Yet another solution:
My solution to this is to put another set of flip-flops in. "When you're a
hammer, everything looks like a nail." This provides Test Compiler with a
way to scan data into the input side of those 2-1 MUXs shown above. The 2-1
MUX shown below is there to allow scan data to get to the control registers
during normal operation. The Test Hold input is asserted (with 1) during
scan test which engages the DFF and allows scan data to pass through to the
control registers. You only have to build this structure once for each data
bus bit. And you will likely have many more control registers so the loss of
coverage introduced by the 2-1 MUX/Test Hold combination is dwarfed by the
gain in coverage you get by being able to scan into ALL of the control
register flip-flop D inputs. You end up with 2 scan clocks, one is the
global system clock, and the other is the global chip select clock we
made above.

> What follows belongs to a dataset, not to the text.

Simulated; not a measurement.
{"material": "amorphous Si₆₇H₂₅C₈ at 2.216 g/cm³", "family": "covalent amorphous films", "design": {"base": "Si", "second": "H", "second_percent": 25, "third": "C", "third_percent": 8, "fourth": null, "fourth_percent": 0, "packing": 99}, "nominal_atomic_percent": {"C": 8.0, "H": 25.0, "Si": 67.0}, "method": "One cell of this glass, which learned potentials quenched from the melt and DFT then relaxed. One cell's values scatter about the glass's. Springs hindered gas molecules from forming while it was hot, and where there is Si they also hinder any O from bonding to C or H. The density is an input. So fast a quench leaves far more dangling bonds than a real film has, and the composition may really crystallise or unmix. VASP then calculated the cells in r²SCAN+rVV10 at one k-point, without spin. A learned potential proposes how the ions follow a strain or a field, and directions in which it slides are pinned. That can leave one cell's modulus a fifth too high. The moduli are Voigt's averages, an upper bound. Neighbours are counted within 0.4 Å of the sum of their covalent radii but not across four-membered rings, and their means are over the atoms other than hydrogen. The mean bond length averages each kind of bond's median, and leaves out bonds to hydrogen. The formation energy is from the elements' crystals and molecules, with no correction. The electrons' responses are plain r²SCAN's. The spectrum is of independent electrons on a finer mesh, with the empty bands raised by HSE06's shift. The index is at 633 nm, from ε∞ in a finite field, with that spectrum's dispersion.", "check_against_measurements": {"summary": "Against measurements on deposited films, at their measured densities, this method's mean error, and its root-mean-square error in a change, were: Young's modulus 15% high and 31% (9 cases, and 4 with no value); index 31% high and 76% (10 cases, and 7 with no value); dielectric constant κ 4% low and 23% (13 cases, and 1 with no value). Over amorphous materials of all sorts, they were 1% high and 2% for 50 bond lengths, and 1% high and 13% for 53 coordination numbers. The index did no better than predicting no change. No formation energy or thermal conductivity was compared.", "properties": {"Young's modulus": {"bar": "missed, with an error in a change of 31%, against a bar of 22% and 143% for predicting no change", "least_change_taken_as_resolved": "37%"}, "dielectric constant κ": {"bar": "missed, with an error in a change of 23%, against a bar of 15% and 40% for predicting no change", "least_change_taken_as_resolved": "27%"}, "mean bond length": {"bar": "missed, with an error in a change of 2.7% among films, against a bar of 2% and 22% for predicting no change", "least_change_taken_as_resolved": "4%"}, "mean coordination number": {"bar": "missed, with an error in a change of 13% (15% among films), against a bar of 10% and 69% for predicting no change", "least_change_taken_as_resolved": "17%"}}, "failed": {"refractive index": "an error in a change of 76%, against a bar of 3.5% and 18% for predicting no change"}}, "caution": "Some of these results are doubtful; see the notes after them.", "atoms_in_the_cell": {"C": 10, "H": 30, "Si": 81}, "density_g_per_cm3": 2.216, "youngs_modulus_gpa": 101.945, "mean_coordination": 3.967, "mean_bond_length_angstrom": 2.301, "formation_energy_ev_per_atom": 0.191, "pressure_gpa": 2.195, "bulk_modulus_gpa": 70.438, "shear_modulus_gpa": 40.493, "hse06_gap_between_levels_at_gamma_ev": 0.163, "failures": ["It gave no response to a field. Its gap in r²SCAN is under 0.25 eV, which is too narrow for a finite field."], "structure_from_the_learned_potential": {"cubic_cell_side_angstrom": 12.203, "positions_angstrom": {"C": [[10.979, 5.001, 5.156], [4.85, 0.315, 3.838], [10.088, 2.939, 3.273], [9.736, 10.528, 5.275], [11.962, 5.21, 4.087], [0.411, 0.607, 3.28], [4.347, 11.98, 5.155], [6.373, 0.282, 3.771], [6.738, 9.295, 5.289], [6.386, 8.869, 3.867]], "H": [[5.874, 9.241, 5.954], [4.552, 0.476, 5.968], [6.788, 1.006, 3.068], [9.688, 9.778, 6.064], [9.232, 2.355, 2.962], [1.478, 0.602, 3.476], [3.27, 11.825, 5.115], [8.941, 11.255, 5.437], [9.861, 0.522, 3.196], [10.991, 2.489, 2.881], [4.81, 0.672, 1.367], [0.217, 1.059, 2.313], [4.137, 8.891, 4.973], [0.035, 11.792, 3.283], [12.096, 1.175, 4.045], [9.843, 7.501, 5.321], [11.939, 7.088, 8.952], [10.02, 3.935, 2.836], [5.777, 9.634, 3.381], [5.779, 7.961, 3.878], [6.799, 0.504, 4.75], [7.946, 5.978, 11.621], [10.685, 11.057, 5.384], [7.515, 8.668, 5.733], [4.442, 11.893, 3.037], [2.146, 10.635, 3.268], [10.024, 11.305, 7.695], [6.735, 11.504, 3.465], [4.806, 11.028, 5.42], [7.103, 10.32, 5.322]], "Si": [[3.586, 7.985, 9.15], [0.06, 0.786, 11.855], [3.942, 9.081, 0.984], [7.705, 3.042, 5.738], [3.219, 11.442, 10.57], [3.505, 2.327, 9.48], [2.312, 0.42, 0.253], [9.827, 3.975, 12.147], [1.443, 6.071, 1.035], [0.347, 9.656, 1.185], [3.54, 6.912, 1.717], [2.841, 8.189, 5.078], [2.471, 2.703, 5.101], [4.406, 3.855, 0.036], [9.448, 11.718, 2.198], [4.797, 5.306, 5.025], [2.184, 7.972, 7.296], [1.386, 4.412, 3.883], [8.498, 6.201, 2.827], [9.661, 9.797, 3.551], [7.918, 8.464, 2.829], [7.159, 8.181, 9.648], [9.254, 7.207, 9.411], [5.538, 6.909, 8.652], [11.666, 5.379, 6.919], [2.266, 6.115, 9.561], [11.274, 2.023, 6.749], [5.878, 10.04, 0.075], [8.361, 5.132, 8.839], [6.939, 7.085, 11.761], [7.833, 3.003, 0.63], [1.296, 9.73, 4.422], [4.178, 2.075, 3.562], [7.899, 8.98, 0.553], [9.556, 3.464, 9.823], [2.374, 10.683, 1.606], [7.966, 0.606, 0.689], [8.514, 1.427, 9.214], [7.969, 5.231, 6.558], [5.746, 0.102, 0.359], [3.039, 6.212, 3.876], [6.541, 10.416, 9.995], [6.802, 1.64, 7.561], [10.096, 6.103, 1.088], [0.227, 9.275, 7.667], [10.076, 3.224, 5.113], [1.898, 1.05, 8.489], [6.07, 6.501, 6.466], [9.85, 10.007, 11.259], [6.917, 4.57, 2.217], [5.181, 1.014, 10.454], [11.034, 11.272, 0.605], [3.064, 9.194, 11.054], [11.888, 2.989, 0.22], [5.504, 11.921, 8.487], [3.487, 4.181, 6.564], [11.484, 3.645, 8.508], [11.738, 8.734, 3.157], [6.14, 4.74, 9.38], [0.769, 8.788, 11.295], [3.228, 2.36, 1.381], [5.381, 5.778, 0.88], [5.994, 3.558, 4.089], [3.17, 11.336, 8.185], [0.506, 4.035, 10.513], [5.056, 3.204, 8.012], [12.194, 0.244, 9.608], [2.83, 4.172, 10.614], [1.399, 3.797, 1.621], [0.457, 6.415, 11.091], [9.46, 6.087, 4.987], [11.902, 6.403, 2.649], [1.311, 10.979, 6.423], [10.984, 7.429, 7.82], [1.77, 5.646, 7.339], [8.313, 11.811, 10.73], [11.868, 10.136, 9.776], [10.336, 0.478, 8.168], [6.256, 3.096, 11.083], [1.165, 1.175, 6.319], [10.455, 7.555, 11.444]]}}, "structure_relaxed_by_dft": {"cubic_cell_side_angstrom": 12.203, "positions_angstrom": {"C": [[10.954, 5.032, 5.181], [4.849, 0.267, 3.829], [10.098, 2.949, 3.243], [9.746, 10.553, 5.266], [11.961, 5.262, 4.123], [0.392, 0.624, 3.271], [4.354, 11.931, 5.153], [6.378, 0.234, 3.755], [6.731, 9.346, 5.317], [6.362, 8.886, 3.906]], "H": [[5.874, 9.278, 6.001], [4.587, 0.418, 5.972], [6.789, 0.966, 3.053], [9.703, 9.806, 6.063], [9.225, 2.385, 2.919], [1.463, 0.623, 3.471], [3.269, 11.807, 5.13], [8.958, 11.292, 5.435], [9.853, 0.528, 3.174], [10.995, 2.491, 2.836], [4.816, 0.669, 1.372], [0.204, 1.096, 2.307], [4.125, 8.938, 4.864], [0.017, 11.805, 3.248], [12.063, 1.174, 4.047], [9.731, 7.523, 5.342], [11.978, 7.177, 8.976], [10.038, 3.96, 2.824], [5.747, 9.639, 3.397], [5.745, 7.978, 3.941], [6.81, 0.456, 4.737], [7.946, 5.906, 11.664], [10.705, 11.079, 5.35], [7.532, 8.739, 5.751], [4.441, 11.843, 3.026], [2.18, 10.61, 3.314], [10.086, 11.306, 7.687], [6.741, 11.454, 3.44], [4.791, 10.961, 5.399], [7.072, 10.382, 5.324]], "Si": [[3.564, 7.992, 9.185], [0.046, 0.834, 11.851], [4.003, 9.089, 1.098], [7.698, 2.977, 5.726], [3.27, 11.435, 10.604], [3.498, 2.334, 9.435], [2.292, 0.421, 0.271], [9.804, 4.016, 12.128], [1.427, 6.1, 1.02], [0.357, 9.673, 1.154], [3.534, 6.903, 1.729], [2.869, 8.189, 5.077], [2.488, 2.721, 5.096], [4.406, 3.837, 0.053], [9.444, 11.717, 2.173], [4.812, 5.28, 5.032], [2.201, 8.003, 7.302], [1.371, 4.417, 3.885], [8.482, 6.186, 2.845], [9.629, 9.796, 3.542], [7.874, 8.448, 2.854], [7.128, 8.129, 9.665], [9.225, 7.17, 9.376], [5.494, 6.889, 8.656], [11.654, 5.397, 6.931], [2.248, 6.096, 9.605], [11.249, 2.03, 6.716], [5.917, 10.031, 0.123], [8.343, 5.091, 8.801], [6.962, 7.036, 11.781], [7.842, 2.996, 0.625], [1.283, 9.702, 4.412], [4.182, 2.045, 3.565], [7.902, 8.948, 0.59], [9.541, 3.431, 9.809], [2.368, 10.665, 1.603], [7.973, 0.579, 0.647], [8.499, 1.374, 9.224], [7.899, 5.177, 6.547], [5.733, 0.108, 0.356], [3.039, 6.184, 3.886], [6.533, 10.358, 10.035], [6.786, 1.575, 7.542], [10.092, 6.135, 1.096], [0.241, 9.315, 7.662], [10.054, 3.228, 5.093], [1.907, 1.048, 8.452], [6.042, 6.523, 6.464], [9.982, 9.993, 11.185], [6.913, 4.543, 2.23], [5.161, 1.044, 10.445], [11.053, 11.292, 0.59], [3.218, 9.207, 11.125], [11.872, 3.047, 0.217], [5.48, 11.872, 8.539], [3.503, 4.183, 6.593], [11.469, 3.647, 8.497], [11.71, 8.753, 3.116], [6.114, 4.731, 9.368], [0.94, 8.86, 11.278], [3.213, 2.368, 1.397], [5.374, 5.765, 0.892], [5.984, 3.516, 4.094], [3.151, 11.299, 8.199], [0.516, 4.044, 10.486], [5.075, 3.173, 7.989], [0.015, 0.303, 9.598], [2.839, 4.145, 10.613], [1.39, 3.829, 1.616], [0.414, 6.495, 11.102], [9.409, 6.087, 5.024], [11.898, 6.43, 2.645], [1.313, 11.005, 6.391], [10.998, 7.453, 7.839], [1.767, 5.671, 7.36], [8.351, 11.73, 10.718], [11.981, 10.188, 9.787], [10.352, 0.487, 8.166], [6.266, 3.107, 11.083], [1.157, 1.218, 6.307], [10.413, 7.551, 11.404]]}}, "notes_on_the_results": {"known_limit": "A later test found that the cells of amorphous Si₆₇H₂₅C₈ at 2.216 g/cm³ (a packing of 99) have partly unmixed. On average, Si is 94% of the atoms in a cell's richer half and 48% in the other, where a random mix would give about 74% and 60%. The means over the cells may therefore depend on their size, and needn't be a uniform film's. "}, "run_times": ["melt and quenches on learned NEPs in LAMMPS, and an anneal on PET-MAD-S 1.6, 6 runs (119 to 121 atoms): 6,244 to 7,835 s each on 4 vCPUs (AMD EPYC).", "r²SCAN+rVV10 relaxation in VASP, 6 runs (119 to 121 atoms): 317 to 716 s each on 16 vCPUs (AMD EPYC, Intel Xeon).", "r²SCAN response to a field in VASP, 3 runs (119 to 121 atoms): 1,183 to 2,536 s each on 16 vCPUs (AMD EPYC, Intel Xeon).", "r²SCAN+rVV10 force constants in VASP, 3 runs (119 to 121 atoms): 438 to 765 s each on 16 vCPUs (AMD EPYC, Intel Xeon).", "r²SCAN+rVV10 elastic constants in VASP, 6 runs (119 to 121 atoms): 788 to 2,378 s each on 16 vCPUs (AMD EPYC, Intel Xeon).", "HSE06 levels in VASP, 4 runs (119 to 121 atoms): 95 to 521 s each on 16 vCPUs (AMD EPYC, Intel Xeon).", "r²SCAN optical spectrum in VASP, 4 runs (119 to 121 atoms): 379 to 663 s each on 16 vCPUs (AMD EPYC).", "r²SCAN response to a field in VASP, with no result: 138 s on 16 vCPUs (AMD EPYC)."]}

The good news is that Test Compiler handles this with no
problem.
2-1MUX
+----------+ +---+
BIDIR PAD BIDIR_CELL | DFF +-|A |
+-+ |\ | +---+ | Y|-> to control registers
Data_Bus |X|-----+--| +---X---+---|D Q|----|B |
+-+ | |/ +-|> | | S |
| | +---+ +---+
global chip-----------------------+ |
select clock | |
from example above | |
| |
Test_Hold -------------------------------------+
| /|
+-------+ |----< from read back MUX
\| (see ESNUG 257 #2)
|
+-----< from output enable logic
Test Compiler Script snippet:
/*
* make the gated chip select into a legal gated clock
* (you need to fill in the timing details for your design)
*/
create_clock -name "Chip_Select" -period 25 -waveform {"0" "12.5"} \
find(port, "Chip_Select")
set_dont_touch_network find(clock, "Chip_Select")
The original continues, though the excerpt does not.